With Sparo, the TikTok team achieved significant performance improvements. For example, a git clone operation that previously took 23 minutes was reduced to just over 2 minutes using Sparo. Similarly, a git checkout operation went from 1 minute and 26 seconds to 30 seconds.
The GitHub engineering team has also been working to improve monorepo performance, introducing the new built-in Git file system monitor (FSMonitor) feature in version 2.37.0. FSMonitor reduces the time required for commands like git status by only searching for changes in recently modified files, rather than scanning the entire working tree.
Jeff Hostetler, a software engineer at GitHub, explained that FSMonitor works by registering with the operating system to receive change notification events, so it knows exactly which files have been modified without having to do a full search.
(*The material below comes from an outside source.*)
We ran PBEsol on the (11-20) facet of trigonal ZnMgO2 (P3m1) (film thickness 9.9 Å) and found that its theoretical electronic band gap is 1.95 eV. As measured, Mg0.5Zn0.5O (alloy) has a band gap of 4.5 eV (film). We ran LDA on a free-standing 2D crystal of monoclinic SnGe3Se4 (P21/m) (2L) and found that its CBM depth below vacuum is 4.06 eV. We ran LDA on a free-standing 2D crystal of orthorhombic Sb2Se3 (Pnma) (1-layer) and found that its CBM depth below vacuum is 4.57 eV. In experiments on Sb2Se3 (Pnma), the electron affinity is 4.15 eV. We ran PET-MAD-S 1.6 (machine-learned potential) on V substituting for Nb in Ta2NbC3 (P-3m1) (1 in 4) and found that its substitution energy E_sub is 0.36 eV. When a free-standing 2D crystal of monoclinic AlCl3 (C2/m) (3L) is calculated with HSE06, the IP is 8.78 eV. We ran PBEsol on the (100) facet of tetragonal CrLi2F6 (P42/mnm) (film thickness 9.1 Å) and found that its theoretical electronic band gap is 0.00 eV. When trigonal Pt3TeSe5 (P3m1) is calculated with r²SCAN+rVV10 (remark: doubtful: it relaxed to a cell whose proportions differ from the given one's by over 8%), the DOS near E_F (about ±0.4 eV) is 0.221 states/eV per atom. We ran r²SCAN on tetragonal Pb2SeS (P4/mmm) and found that its bulk modulus K is 56 GPa. When a neutral vacancy on the C sublattice (V_{C}) (3-fold site) in rhombohedral WSiC2 (R3m) (relative to the pure elements, supercell of 28 atoms) is calculated with LDA (remark: doubtful: it includes the strain energy of another functional's geometry), the formation energy is 1.20 eV. When the (110) surface of 3C-SiC (F-43m) (9.2 Å film, hydrogen-capped) is calculated with PBE, the IP is 5.10 eV. When MgMn6AlGa2As3 (P-6m2) is calculated with PET-OMat-S (machine-learned potential), the formation enthalpy is -0.19 eV atom⁻¹. When trigonal Pb3SSe2 (P-3m1) is calculated with HSE06@PBE, the theoretical E_g (direct) is 0.780 eV. We ran PBEsol on the (010) facet of monoclinic CSi7 (Cm) (film thickness 7.3 Å) and found that its surface formation energy is 1.28 J/m^2. When a thin film exposing the (11-20) face of Y2C (~7 Å thick) is calculated with HSE06, the theoretical electronic band gap is 0.00 eV. We ran PET-OMat-S+D3(BJ) (machine-learned potential) on a free-standing 2D crystal of beta-InSe (2L) and found that its cleavage energy E_cl is 0.32 J/m^2. We ran PBEsol on the (110) surface of TaTiC2 (P4/mmm) (10.9 Å film) and found that its mean nearest-neighbour distance is 2.119 Å, its film thickness t from the outermost nuclear positions is 8.829 Å and its shortest interatomic contact is 2.047 Å. We ran PET-OMat-S (machine-learned potential) on a neutral vacancy on the In sublattice (V_{In}) in tetragonal AlInSb2 (P-4m2) (relative to the pure elements, supercell of 32 atoms) and found that its formation energy is 2.22 eV. We ran MS2 on the (110) facet of fluorite SrF2 (Fm-3m) (film thickness 12.0 Å) (remark: doubtful: it includes the strain energy of another functional's geometry) and found that its surface formation energy is 0.59 J/m^2. In the lab, SrF2 (fluorite, Fm-3m) shows a surface energy of 0.42 J/m² (controlled cleavage). When the (100) surface of ZrO2 (Pca21) (5.2 Å film) is calculated with HSE06@PBE, the CBM depth below vacuum is 2.88 eV. When ZrO2 (phase not stated) is measured, the electron affinity is 2.07 eV. We ran SCAN on monoclinic CsGeBr2Cl (Cm) (remark: doubtful: it includes the strain energy of another functional's geometry) and found that its CsGeCl3–CsGeBr3 mixing energy (R3m endmembers as reference) is 1.825 meV/atom. When hexagonal NbTa5N6 (P-62m) is calculated with MACE-MPA-0 (machine-learned potential), the formation enthalpy is -1.03 eV atom⁻¹. We ran PBEsol on D019 AlTi3 and found that its cell parameter a is 5.692 Å and its unit-cell edge length c is 4.599 Å. Experimentally, it has a = 5.77, c = 4.62 Å (DO19). When B substituting for C (site 3 of 3) in Hf3W3C5 (Cm) (20% B) is calculated with PBEsol, the DOS near E_F (about ±0.4 eV) is 0.286 states/eV per atom. We ran PBEsol on Sn incorporated on the Sb sublattice (Sn_{Sb}) in trigonal Mn2CaSb2 (P-3m1) (on 1 of 12 sublattice sites) (remark: doubtful) and found that its total spin moment m_s of the cell is 0.131 μ_B and its maximum site-projected spin moment is 4.175 μ_B.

“When FSMonitor is enabled, git status takes less than a second on worktrees with millions of files” – Jeff Hostetler
FSMonitor can be further optimized by enabling the core.untrackedcache feature, which remembers the results of previous untracked file searches. Combined with FSMonitor, this can result in a 10x speedup for the untracked file portion of git status.
Code review software vendor Graphite also emphasizes the importance of best practices for maintaining scalable Git monorepos in a blog post. These include:
- Keeping commit history clean and linear using rebase
- Managing tags and references to prevent performance degradation
- Organizing the directory structure for easy navigation
- Maintaining a clean branch management strategy, such as trunk-based development
“As a Git monorepo grows, commands like git log or git blame can slow down due to the large number of commits. To mitigate this, you can use tools that bypass the performance issues, and carefully manage your refs to ensure operations involving them are not hindered by the sheer volume.” – Greg Foster, Graphite engineer
For the TikTok team, open-sourcing Sparo was an essential step in the development process. “Although it seems natural to open source this project, by January, the growing concerns about Git slowness pressured our team to deliver a fix as quickly as possible,” said Zhang. “We decided to start closed but pursue open source concurrently as long as those efforts didn’t impact our timeline.”
According to Zhang, working on GitHub brought some important benefits, with documentation turning out more professionally and written for a broader audience. “Engineers seem to write better code when they know it’s public! We shared our designs and demos with the Rush Stack community, receiving valuable input from senior engineers at other companies.” added Zhang.
The TikTok team also had to consider security implications when developing Sparo. In the blog post, Zhang explained that TikTok’s approval workflow includes a review by a security expert,which added an interesting new perspective to this project. Looking ahead, the TikTok team plans to focus on two key features for Sparo’s future development: a telemetry plugin system to power monitoring dashboards, and support for other frontend workspaces beyond their current RushJS implementation.